A World Without the Poor
Just step back and consider for a moment a world in which there are no poor. Where everyone has enough money to not be considered poor or lacking and everyone has disposable income to spend not only on 'luxuries' but also to spend on lawyers, political rights, education, etc. Lets put the economic and sociological feasibility of this project aside for the time being because I am going to stay away from that.
Instead, consider how you would act in such a world. When you want to buy a new hot tub you have to find a way to produce the electricity needed for it. You could not build another coal power plant somewhere because the people living there wouldn't allow it, and in this world they would have the means to make that desire a reality. You couldn't even build a windmill somewhere because there would always be some active protester who didn't want the eyesore on his ridge top. Instead you'd have to either build a power plant in your community, and mine the coal from your backyard to power it. With every kilowatt put into the hot tub, you inhale a little breath of coal smoke. Suddenly the hot tub becomes less appealing.

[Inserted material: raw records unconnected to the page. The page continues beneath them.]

Calculated properties

According to DFT-PBEsol, substitutional tin on the gallium site (Sn<sub>Ga</sub>) in Y<sub>3</sub>GaS<sub>6</sub> (#36) (site fraction 1/4) has a net spin magnetic moment per cell of 1 Bohr magnetons and a maximum local spin moment of 0.191 Bohr magnetons.
At the WC level, a neutral missing aluminum atom (V<sub>Al</sub>) (site 1 of 3) in Ga<sub>3</sub>Al<sub>3</sub>N<sub>2</sub>P<sub>4</sub> (#6) (24 atoms per supercell) (remark: doubtful: the moment doesn't fit the electron count, so bands are partly filled on this k-mesh) shows a net spin magnetic moment per cell of 1.541 Bohr magnetons and a maximum local spin moment of 0.147 Bohr magnetons.
At the DFT-PBEsol level, substitutional cadmium on the vanadium site (Cd<sub>V</sub>) in TaVO<sub>5</sub> (#62) (site fraction 1/4) shows a net spin magnetic moment per cell of 3 Bohr magnetons and a maximum local spin moment of 0.929 Bohr magnetons.
According to r²SCAN+rVV10, substitutional hydrogen on the oxygen site (H<sub>O</sub>) (site 2 of 2) in a sheet of MoO<sub>2</sub>Cl<sub>2</sub> (site fraction 1/8) has a net spin magnetic moment per cell of 1 Bohr magnetons.
According to DFT-r2SCAN, substitutional cobalt on the manganese site (Co<sub>Mn</sub>) (site 1 of 2) in BiInMn<sub>2</sub>O<sub>6</sub> (#146) (site fraction 1/8) (remark: doubtful: the run may have ended in a false, metastable or unconverged electronic or spin state) has a net spin magnetic moment per cell of 28 Bohr magnetons.
According to DFT-PBEsol, neutral interstitial fluorine (F<sub>i</sub>) in ferroelectric LiNbO<sub>3</sub> (#161) (40 atoms per supercell) has a net spin magnetic moment per cell of 1 Bohr magnetons and a maximum local spin moment of 0.378 Bohr magnetons.
According to DFT-HSE06, substitutional bismuth on the tellurium site (Bi<sub>Te</sub>) in Cd<sub>2</sub>HgS<sub>2</sub>Te (#119) (site fraction 1/5) (remark: doubtful) has a net spin magnetic moment per cell of 1 Bohr magnetons.
At the PBEsol+U level, Zr substituting for Am in RbAmCO5 (P63/mmc) (16.7% Zr) shows a net spin magnetic moment per cell of 19 Bohr magnetons and a maximum local spin moment of 3.365 Bohr magnetons.
According to DFT-r2SCAN, substitutional titanium on the scandium site (Ti<sub>Sc</sub>) in MgScCrS<sub>4</sub> (#74) (site fraction 1/4) has a net spin magnetic moment per cell of 13 Bohr magnetons and a maximum local spin moment of 2.931 Bohr magnetons.
According to DFT-r2SCAN, Ag substituting for Sn in Ba2CaSnSe4 (P2/m) (1 in 4) (remark: doubtful) has a net spin magnetic moment per cell of 1 Bohr magnetons.
According to DFT-r2SCAN, substitutional germanium on the arsenic site (Ge<sub>As</sub>) (site 3 of 6) in GaAl<sub>3</sub>B<sub>2</sub>As<sub>6</sub> (#156) (site fraction 1/24) (remark: doubtful: the moment doesn't fit the electron count, so bands are partly filled on this k-mesh) has a net spin magnetic moment per cell of 0.552 Bohr magnetons and a maximum local spin moment of 0.115 Bohr magnetons.
At the DFT-PBEsol level, substitutional cadmium on the lithium site (Cd<sub>Li</sub>) in LiBa<sub>2</sub>CuP<sub>2</sub> (#187) (site fraction 1/4) (remark: doubtful) shows a net spin magnetic moment per cell of 0.107 Bohr magnetons and a maximum local spin moment of 0.004 Bohr magnetons.
According to r²SCAN+rVV10, a neutral missing oxygen atom (Va<sub>O</sub>) (site 3 of 4) in MgMnVP<sub>2</sub>O<sub>8</sub>F<sub>2</sub> (#2) (30 atoms per supercell) has a net spin magnetic moment per cell of 12 Bohr magnetons and a maximum local spin moment of 3.903 Bohr magnetons.
According to r²SCAN+D3(BJ), substitutional indium on the tungsten site (In<sub>W</sub>) in WMoSe<sub>3</sub>Te (#164) (16.7% In-doped) (remark: doubtful) has a net spin magnetic moment per cell of 0.090 Bohr magnetons and a maximum local spin moment of 0.025 Bohr magnetons.
According to DFT-r2SCAN, neutral interstitial phosphorus (P<sub>i</sub>) in CsCaP (#129) (48 atoms per supercell) has a net spin magnetic moment per cell of 1 Bohr magnetons and a maximum local spin moment of 0.195 Bohr magnetons.
At the DFT (LDA) level, substitutional selenium on the copper site (Se<sub>Cu</sub>) in Cu<sub>2</sub>CdSiS<sub>4</sub> (#31) (site fraction 1/8) (remark: doubtful: the moment doesn't fit the electron count, so bands are partly filled on this k-mesh) shows a net spin magnetic moment per cell of 0.798 Bohr magnetons and a maximum local spin moment of 0.124 Bohr magnetons.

Next lets drive to the store for some groceries. But would you think twice about getting into your car if you know gasoline costs $20 a gallon? If the people in the middle east, Colombia, Nigeria and Sudan were as well off as we are, do you think they'd be selling crude oil for as cheap as they are? No, they, and everyone, would be using more and they'd live in a society that didn't give away its resources. Just imagine if Saudi Arabia's oil reserves were under America instead, would we be giving the stuff away at $70 a barrel? No, we'd be calling it a strategic resource and trying to manage it responsibly so that we can drive gas cars long after the rest of the world is starving for good old fossile fuels.
Then you'd get to the store, maybe on your bike at this point, and go in. Maybe you feel like ham for dinner. But as you reach for the pork you begin to smell the stench of the hog farm just outside the grocery store, because after all no body else wants a hog farm stinking up their backyard unless its going to benefit them in the only particular way a hog farm can: giving them pork. I mean, the only other reason you'd have a hog farm would be to make a living, and if it came down to making $30,000 a year raising hogs or $30,000 a year sitting in a puffy chair writing political satire, which would you choose? Given a free choice I'm not sure how many people would choose the pigs.
When anyone says 'not in my back yard' it either means 'I'm rich enough that i don't have to deal with this' or 'I'm not rich enough and the only thing I can do is complain to the few people who will listen'.
A world without poor is probably not possible, but I'm no theoretical economist. What I do know is that we profess ideals of humanism and equality and hold the power of money in politics in contempt. But as Americans we often blatantly overlook how our own actions may contribute to perpetuating the poverty, pollution and corruption that plagues our supposedly developed and modern society.